Supplied passage
◇ ◇ ◇ ◇ ◇ ◇ ◇
Question

$f\left(x\right)=\frac{\left[x\right]+1}{\left\{x\right\}+1}forf:[0,\frac{5}{2})\to (\frac{1}{2},3]$, where [.] represents G.I.F. and {.} represents F.P.F., then

• A. f(x) is injective discontinuous function
• B. f(x) is surjective non-differentiable function
• C. $min\left({lim}_{x\to 1^{-}}f\right(x),{lim}_{x\to 1^{+}}f(x\left)\right)=f\left(1\right)$
• D. number of points of discontinuity = f(1)

Answer 1

Answer: (A), (B), (D)

The correct options are
A

f(x) is injective discontinuous function

B

f(x) is surjective non-differentiable function

D

number of points of discontinuity = f(1)

$f\left(x\right)=\{\begin{array}{ccc}\frac{1}{x+1}& ;& 0\le x<1\\ \frac{2}{x}& ;& 1\le x<2\\ \frac{3}{x-1}& ;& 2\le x<\frac{5}{2}\end{array}$

Clearly, f(x) is discontinuous and bijective function.
${lim}_{x\to 1^{-}}f\left(x\right)=\frac{1}{2},{lim}_{x\to 1^{+}}f\left(x\right)=2$
◇ ◇ ◇ ◇ ◇ ◇ ◇
Problem description
According to the passage on the function f(x) built from G.I.F. and F.P.F., which options are given as correct?

Excerpted records
◇ ◇ ◇ ◇ ◇ ◇ ◇
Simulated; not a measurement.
{"formula": "SrYPd2Al4", "space_group": "Amm2", "property": "optical response and colour of a metal", "method": {"name": "r²SCAN", "program": "dft", "known_error": "In our tests on 21 metals, its reflectance near 633 nm missed the measured one by 4 percentage points in the median, but by 19 to 28 in copper, TiN and AuAl₂, and in an earlier test by 38 in VN."}, "notes": ["The spectrum is that of independent particles, without local fields or spin–orbit coupling. The free electrons' damping isn't calculated, but taken as 0.1 eV. The transitions between bands are smeared by 0.1 eV, and their lifetimes, which would smooth peaks and dips, are left out.", "A reflectance is a flat surface's at normal incidence, and the colour is that of its mirror reflection in daylight. They and ε are means over polarisations. The film is free-standing and has that mean ε, and the sunlight is AM1.5G. The sphere is far smaller than the wavelength, and a value for a range is a mean over photon energy.", "The lowest plasmon is taken as the first energy at which ε₁ rises through zero with an ε₂ under 2, or under 5 if that zero is sharp. The strongest peak of energy loss can lie far higher. Over 8 eV ε₁ often grazes zero, so the plasmon can be many eV wide, and another zero could have counted. Its energy hasn't been tested against measurement."], "structure": {"cell": {"a": 7.225, "b": 4.22, "c": 10.825}, "sites": [["Sr", "2a", 0, 0, 0], ["Y", "2b", 0.5, 0, 0.1128], ["Pd", "2a", 0, 0, 0.2737], ["Pd", "2b", 0.5, 0, 0.839], ["Al", "4c", 0.1984, 0, 0.7207], ["Al", "4c", 0.3129, 0, 0.3887]], "relaxed_in": "r²SCAN", "starting_structure": "a calculated one from the Open Quantum Materials Database"}, "values": {"unscreened_plasma_energy_of_free_electrons_eV": 3.96, "least_unscreened_plasma_energy_over_polarisations_eV": 3.5, "polarisation_of_plasmon_and_onset": "along b", "lowest_plasmon_eV": 13.59, "interband_onset_eV": null, "reflectance_percent": {"450 nm": 51, "550 nm": 51, "633 nm": 51, "650 nm": 51}, "permittivity_at_633_nm": {"ε1": -0.92, "ε2": 15}, "interband_ε2": {"0.5 eV": 77, "0.75 eV": 38, "1 eV": 23, "1.25 eV": 22, "1.5 eV": 17, "2 eV": 15, "3 eV": 10, "5 eV": 5.3}, "plasmonic_quality_−ε1/ε2_at_633_nm": 0.06, "colour_CIELAB": {"L*": 77, "a*": 0, "b*": -1, "C*": 1}, "sunlight_absorbed_by_an_opaque_piece_percent": 42, "daylight_through_a_10_nm_film_percent": 29, "width_of_hyperbolic_range_eV": 0.0, "absorption_of_a_small_sphere_in_water_um2_per_um3": {"400 to 700 nm": 20, "700 to 1350 nm": 7.0}, "mean_interband_ε2_from_800_to_2500_nm": 31}, "ground_state": {"method": "r²SCAN", "program": "dft", "energy_above_hull_meV_per_atom": 45, "magnetic_order": "none"}, "notes_on_the_results": {"notes": ["The free electrons' plasma energy is 3.96 eV (3.5 along a, 4.7 along b and 3.6 along c). The plasmon is given for light polarised along b, where the crystal conducts best. That polarisation's ε₁ first rises through zero at 3.78 eV, but with an ε₂ of 6.9 that is too damped to count as a plasmon. The lowest zero that is sharp, or has little loss, is the plasmon at 13.59 eV.", "For light polarised along b, the ε₂ of the transitions between bands is already over 1 at 0.3 eV, the lowest energy that is looked at, so no onset is given. A clear window, in which it stays under 1 just above the plasmon, is looked for only where the plasmon lies under 5 eV.", "At 633 nm, by axis, ε is −0.04 + 13i along a, −5.3 + 15i along b and 2.6 + 18i along c. Depending on the polarisation, it reflects 46% along a, 57% along b and 50% along c, a contrast of 11 points.", "The absorption of a small sphere of it in water has no strong, clear peak between 0.5 and 5 eV, but rises to 82 μm² per μm³ by 5 eV. The sphere's plasmon needs ε₁ near −3.5 and a small ε₂.", "From 4.38 eV to 5.77 eV, ε₁ is negative for one polarisation and positive for another, and that is the widest of several such stretches. But to count as hyperbolic it has to be larger in size than ε₂ in both, and no such range is 0.05 eV wide. Within that stretch it comes nearest at 5.04 eV, where ε is −1.9 + 4.1i along a, −1.8 + 6.9i along b and 1.2 + 5.0i along c."]}, "run_times": {"this_property": ["r²SCAN single point with independent-particle optics (8 atoms, 360 k-points, 104 bands, k·p interpolation between the k-points): 2.0 min on 4 vCPUs (AMD EPYC)."]}}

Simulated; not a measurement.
{"formula": "RaSrBiI", "space_group": "R3m", "property": "refractive index and optical absorption", "method": {"name": "r²SCAN with spin–orbit coupling, by independent particles, with the shift that would give HSE06's gap without the coupling, and without excitons, local fields or phonons", "program": "dft", "known_error": "In our tests it missed 15 measured gaps of compounds of Tl, Pb or Bi by 0.4 eV on average, mostly too low, and eight refractive indices were 4% too high."}, "notes": ["Each transition is smeared by 0.1 eV, which limits how well an onset is placed.", "The remaining notes are on the crystal's structure and ground state.", "Nearly all the compounds of Ra from which the hull is built are copies of like elements' compounds, so a missing competing phase is likelier than usual.", "Without spin–orbit coupling, the gap in r²SCAN+rVV10 of a compound of Pb, Bi or Po can be far wider than the real one, as it is in PbTe and Bi₂Te₃.", "With spin–orbit coupling a gap in r²SCAN+rVV10 is usually too narrow, so it needn't be nearer the real one than the gap without."], "structure": {"cell": {"a": 5.068, "c": 24.359}, "sites": [["Ra", "3a", 0, 0, 0], ["Sr", "3a", 0, 0, 0.4794], ["Bi", "3a", 0, 0, 0.7473], ["I", "3a", 0, 0, 0.2341]], "relaxed_in": "r²SCAN+rVV10", "starting_structure": "a guess, made by putting other elements into another crystal's structure, with its cell estimated from like compounds, by learned potentials and a fit to DFT's volumes"}, "values": {"refractive_index_at_long_wavelengths": 2.67, "electronic_permittivity": 7.11, "refractive_index_at_589_nm": 2.8, "refractive_index_at_589_nm_by_polarisation": {"across c": 2.68, "along c": 3.04}, "birefringence_at_long_wavelengths": 0.045, "birefringence_at_589_nm": 0.361, "abbe_number": null, "onset_of_direct_absorption_at_1_per_μm_eV": 1.14, "onset_above_band_gap_eV": 0.09, "onset_of_direct_absorption_at_10_per_μm_eV": 1.79, "direct_absorption_at_589_nm_per_μm": 15, "efficiency_of_an_ideal_solar_cell_0.5_μm_thick_by_direct_absorption_percent": 29.8}, "ground_state": {"method": "r²SCAN+rVV10", "program": "dft", "energy_above_hull_meV_per_atom": 27, "magnetic_order": "none"}, "notes_on_the_results": {"notes": ["Every transition is moved up by 0.09 eV, which without the coupling would make the least direct gap 1.50 eV, as in HSE06. The coupling narrows r²SCAN's least direct gap by 0.46 eV, to 0.96 eV, which the shift makes 1.05 eV. It narrows r²SCAN's band gap by 0.46 eV, and the same change turns the 1.50 eV in HSE06 into 1.04 eV.", "The polarisations' onsets lie close together: their spread, from where one reaches 1 per μm to where all do, is 0.07 eV.", "Up to 8 eV, the mean ε₂, smoothed by 0.1 eV, has peaks of 6.5 at 3.5 eV, 6.5 at 4.2 eV and 5.5 at 5.5 eV.", "Light of 589 nm lies above the direct gap, so the index there is the real part of a complex one, which we haven't tested and which can change fast with the wavelength. The mean index doesn't rise from 656 nm to 486, where it is 2.96 and 2.83, so it has no Abbe number.", "Sunlight (AM1.5G) offers 45.9 mA/cm² above the band gap of 1.04 eV, of which a film 500 nm thick on a mirror, with no reflection at its front, absorbs 43.0. With only the radiative loss of a perfect absorber with that gap, a film's efficiency would be 29.8%.", "Without the coupling, by the same functional and shift, absorption would reach 1 per μm at 1.50 eV, which is at its band gap of 1.50 eV; the spread between polarisations would be 0.16 eV; at 589 nm the absorption would be 14 per μm and the index 2.99; a film's efficiency would be 31.4%."]}, "run_times": {"this_property": ["r²SCAN single point, 2 runs (4 atoms): 12 s (49 k-points) and 31 s (242 k-points) on 4 vCPUs (Intel Xeon).", "r²SCAN single point with band energies, 2 runs (4 atoms, 49 k-points): 14 s (bands at 8 k-points) and 20 s (bands at 35 k-points) on 4 vCPUs (Intel Xeon).", "HSE06 single point with band energies (4 atoms, 108 k-points, bands at 2 k-points): 35 s on 16 vCPUs (Intel Xeon).", "r²SCAN+SOC single point with band energies (4 atoms, 49 k-points, with a search for the band edges over many further k-points): 57 s on 16 vCPUs (Intel Xeon).", "r²SCAN+SOC single point with independent-particle optics (4 atoms, 196 k-points, 12,544-point k-mesh for the optics, 82 empty bands): 23 min on 32 vCPUs (Intel Xeon).", "r²SCAN single point with independent-particle optics (4 atoms, 196 k-points, 12,544-point k-mesh for the optics, 41 empty bands): 4.4 min on 16 vCPUs (Intel Xeon).", "r²SCAN single point with independent-particle optics (4 atoms, 108 k-points, 41 empty bands, k·p interpolation between the k-points): 4.5 min on 4 vCPUs (Intel Xeon).", "Together these used 14 vCPU-hours."]}}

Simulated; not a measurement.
{"material": "Fm-3m Rh₂P(110) on Cmcm ScSi(010)", "family": "joints between two conductors", "design": {"substrate": "ScSi", "film": "Rh2P", "fit": 1}, "method": "One abrupt interface between two stoichiometric slabs in vacuum, at 0 K, with the film strained to the substrate. Each crystal was relaxed beforehand in r²SCAN+rVV10 in VASP. The learned potential PET-MAD ranked its faces and endings, and with D3 chose the arrangement, and but for a ferromagnet set the film's thinning and inner displacements and each slab's far face, which DFT holds as they are. r²SCAN+rVV10 in our DFT code (PAW, 480 eV, dipole correction) relaxed up to 6 Å on each side of the interface, and the same atoms of each slab alone, for up to three pairs of endings. The values are those of the pair with the highest work of separation less what its two cuts cost in the potential.", "check_against_measurements": {"summary": "The works were compared with published values for 30 pairs. The 6 pairs of solid elements, whose values rest on estimated surface energies, were 0.27 J/m² off (root mean square), but the 24 of a metal on a carbide, nitride or boride, mostly measured as liquid drops and then raised by 28% (the median by which the solid metals' calculated surface energies exceed their liquids' measured surface tensions), were 1.3 J/m² too high on average, and their differences hardly beat predicting none (1.15 against 1.26 J/m²). The work functions of 41 faces, nearly all of elements, were 0.31 eV off, and 0.11 eV too low on average. Works between other compounds, and the distance, are unchecked. About a fifth of the library was added after this comparison: most of its magnets, ordered alloys and semimetals, every crystal of over 24 atoms, and those with Pr, Nd or a noble gas.", "properties": {"work of separation": {"bar": "missed, with an error in a change of 1.18 J/m², against a bar of 0.45 and 1.44 for predicting no change", "least_change_taken_as_resolved": "1.45 J/m²"}, "contact potential": {"bar": "missed, with an error in a change of 0.41 eV, against a bar of 0.30 and 0.82 for predicting no change", "least_change_taken_as_resolved": "0.45 eV"}}}, "warnings": ["Nothing tests whether the two crystals would react, or whether this interface could be grown. Other faces, endings or oxygen contents can give very different values."], "substrate": {"formula": "ScSi", "space_group": "Cmcm", "lattice_lengths_A": [3.986, 9.885, 3.663], "face": "(010)", "cells_in_the_ending": 1, "outer_planes_before_relaxing": "Sc, Si at 0.6 Å, Si at 2.2 Å, Sc at 2.8 Å", "bare_work_function_eV": 2.65}, "film": {"formula": "Rh2P", "space_group": "Fm-3m", "lattice_lengths_A": [5.498, 5.498, 5.498], "face": "(110)", "cells_in_the_ending": 1, "outer_planes_before_relaxing": "Rh₂P, Rh₂P at 1.9 Å", "bare_work_function_eV": 4.89}, "fit": "2 cells of Rh₂P(110) on 3 of ScSi(010), with [1-10] along [100], in 43.8 Å² and 72 atoms; the film is strained by +2.5% and −0.1% in the plane and −1.6% along its normal", "values": {"work_of_separation_J_per_m2": 3.4, "shortest_distance_across_A": 2.39, "contact_potential_eV": 2.23}, "standard_errors": {}, "definitions": {"work_of_separation_J_per_m2": "The energy to part the interface into two relaxed slabs, with the film still strained.", "shortest_distance_across_A": "The shortest distance between an atom of the substrate and one of the film.", "contact_potential_eV": "The film's work function less the substrate's, on the bare faces that join."}, "search": ["the learned potential PET-MAD, with D3's dispersion, relaxed 32 placings, and has a work of separation of 3.87 J/m² for this one", "ScSi ends, before relaxing and in one cell of its face, in Sc, Si at 0.6 Å, Si at 2.2 Å, Sc at 2.8 Å", "Rh₂P ends, before relaxing and in one cell of its face, in Rh₂P, Rh₂P at 1.9 Å"], "other_endings": [], "bonding": "shortest distance across 2.39 Å (Rh–Si, the film's atom first); contacts within 1.17 times their covalent radii and 0.7 Å of both atoms' shortest: Rh–Si 9.1 per nm² at 2.39–2.63 Å, P–Sc 6.8 per nm² at 2.41–2.81 Å, Rh–Sc 9.1 per nm² at 2.74 Å", "structure": {"cell_A": [[0.0, 3.986, 0.0], [-10.989, 0.0, 0.0], [0.0, 0.0, 38.4]], "symbols": "Sc Si Si Sc Sc Si Si Sc Sc Si Si Sc Sc Si Si Sc Sc Si Si Sc Sc Si Si Sc Sc Si Si Sc Sc Si Si Sc Sc Si Si Sc Rh Rh P Rh Rh P Rh Rh P Rh Rh P Rh Rh P Rh Rh P Rh Rh P Rh Rh P Rh Rh P Rh Rh P Rh Rh P Rh Rh P", "substrate_atoms": 36, "positions_from_the_learned_potential_A": [[-6.42, 0.0, 7.29], [-4.58, 2.0, 7.74], [-6.42, 1.99, 9.34], [-4.58, 0.0, 9.93], [-6.41, 1.99, 12.09], [-4.58, 0.0, 12.67], [-6.41, 0.0, 14.26], [-4.58, 1.99, 14.84], [-6.36, 0.0, 16.97], [-4.56, 1.99, 17.63], [-6.47, 1.99, 19.07], [-4.79, 0.0, 19.89], [-2.75, 0.0, 7.29], [-0.92, 2.0, 7.74], [-2.75, 1.99, 9.34], [-0.92, 0.0, 9.93], [-2.75, 1.99, 12.09], [-0.92, 0.0, 12.67], [-2.75, 0.0, 14.26], [-0.92, 1.99, 14.84], [-2.75, 0.0, 17.14], [-0.94, 1.99, 17.63], [-2.75, 1.99, 19.35], [-0.71, 3.99, 19.89], [-10.08, 0.0, 7.29], [-8.25, 2.0, 7.74], [-10.08, 1.99, 9.34], [-8.25, 0.0, 9.93], [-10.07, 1.99, 12.09], [-8.24, 0.0, 12.67], [-10.07, 0.0, 14.26], [-8.24, 1.99, 14.84], [-10.13, 0.0, 16.97], [-8.24, 1.99, 17.47], [-10.02, 1.99, 19.07], [-8.24, 0.0, 19.46], [-9.62, 0.0, 31.11], [-1.36, 0.0, 31.11], [-10.99, 2.0, 31.1], [-1.39, 2.0, 29.23], [-9.6, 2.0, 29.23], [-2.74, 0.01, 29.28], [-9.62, 0.0, 27.35], [-1.37, 0.0, 27.35], [-10.99, 2.0, 27.35], [-1.37, 2.0, 25.45], [-9.61, 2.0, 25.44], [-2.74, 0.01, 25.47], [-9.65, 0.0, 23.56], [-1.34, 0.0, 23.59], [-10.98, 2.0, 23.49], [-1.44, 2.0, 21.6], [-9.64, 2.0, 21.43], [-2.74, 0.01, 21.81], [-4.13, 0.0, 31.11], [-6.85, 0.0, 31.11], [-5.49, 2.0, 31.1], [-6.88, 2.0, 29.23], [-4.11, 2.0, 29.23], [-8.24, 0.01, 29.28], [-4.12, 0.0, 27.35], [-6.86, 0.0, 27.35], [-5.49, 2.0, 27.35], [-6.87, 2.0, 25.44], [-4.12, 2.0, 25.45], [-8.24, 0.01, 25.47], [-4.15, 0.0, 23.58], [-6.83, 0.0, 23.56], [-5.5, 2.0, 23.49], [-6.84, 2.0, 21.43], [-4.05, 1.99, 21.6], [-8.24, 0.0, 21.85]], "relaxed_positions_A": [[-6.42, 0.0, 7.29], [-4.58, 2.0, 7.74], [-6.42, 1.99, 9.34], [-4.58, 0.0, 9.93], [-6.41, 1.99, 12.09], [-4.58, 0.0, 12.67], [-6.41, 0.0, 14.26], [-4.58, 1.99, 14.84], [-6.38, 0.0, 16.99], [-4.56, 1.99, 17.63], [-6.46, 1.99, 19.12], [-4.76, 0.0, 19.88], [-2.75, 0.0, 7.29], [-0.92, 2.0, 7.74], [-2.75, 1.99, 9.34], [-0.92, 0.0, 9.93], [-2.75, 1.99, 12.09], [-0.92, 0.0, 12.67], [-2.75, 0.0, 14.26], [-0.92, 1.99, 14.84], [-2.75, 0.0, 17.14], [-0.93, 1.99, 17.63], [-2.75, 1.99, 19.32], [-0.73, 3.99, 19.87], [-10.08, 0.0, 7.29], [-8.25, 2.0, 7.74], [-10.08, 1.99, 9.34], [-8.25, 0.0, 9.93], [-10.07, 1.99, 12.09], [-8.24, 0.0, 12.67], [-10.07, 0.0, 14.26], [-8.24, 1.99, 14.84], [-10.1, 0.0, 16.99], [-8.24, 1.99, 17.5], [-10.02, 1.99, 19.12], [-8.24, 0.0, 19.47], [-9.62, 0.0, 31.17], [-1.36, -0.0, 31.16], [-10.99, 2.0, 31.16], [-1.39, 1.99, 29.29], [-9.6, 1.99, 29.29], [-2.74, 0.0, 29.34], [-9.62, 0.0, 27.41], [-1.37, 0.0, 27.41], [-10.99, 2.0, 27.41], [-1.37, 1.99, 25.49], [-9.61, 2.0, 25.48], [-2.74, 0.0, 25.52], [-9.65, 0.0, 23.59], [-1.35, 0.0, 23.6], [-10.97, 2.0, 23.52], [-1.44, 2.0, 21.61], [-9.63, 1.99, 21.47], [-2.74, 0.0, 21.83], [-4.13, 0.0, 31.17], [-6.85, -0.0, 31.16], [-5.49, 2.0, 31.16], [-6.88, 1.99, 29.29], [-4.11, 1.99, 29.29], [-8.24, 0.0, 29.34], [-4.12, 0.0, 27.41], [-6.86, 0.0, 27.41], [-5.49, 2.0, 27.41], [-6.87, 1.99, 25.48], [-4.12, 2.0, 25.49], [-8.24, 0.0, 25.52], [-4.14, 0.0, 23.6], [-6.83, 0.0, 23.59], [-5.5, 2.0, 23.52], [-6.85, 1.99, 21.47], [-4.05, 1.99, 21.61], [-8.24, 0.0, 21.88]], "largest_force_eV_per_A": 0.017}, "run_times": ["structure search with the learned potential PET-MAD and D3 (72 atoms): 133 s on 16 vCPUs (AMD EPYC).", "r²SCAN+rVV10 relaxation of a slab in our DFT code, 3 runs (36 to 72 atoms): 26 to 148 s each on 16 vCPUs (AMD EPYC, Intel Xeon).", "r²SCAN+rVV10 single point of a slab in our DFT code, 3 runs (36 to 72 atoms): 18 to 114 s each on 16 vCPUs (AMD EPYC)."]}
◇ ◇ ◇ ◇ ◇ ◇ ◇
Result of this task
Options A, B and D.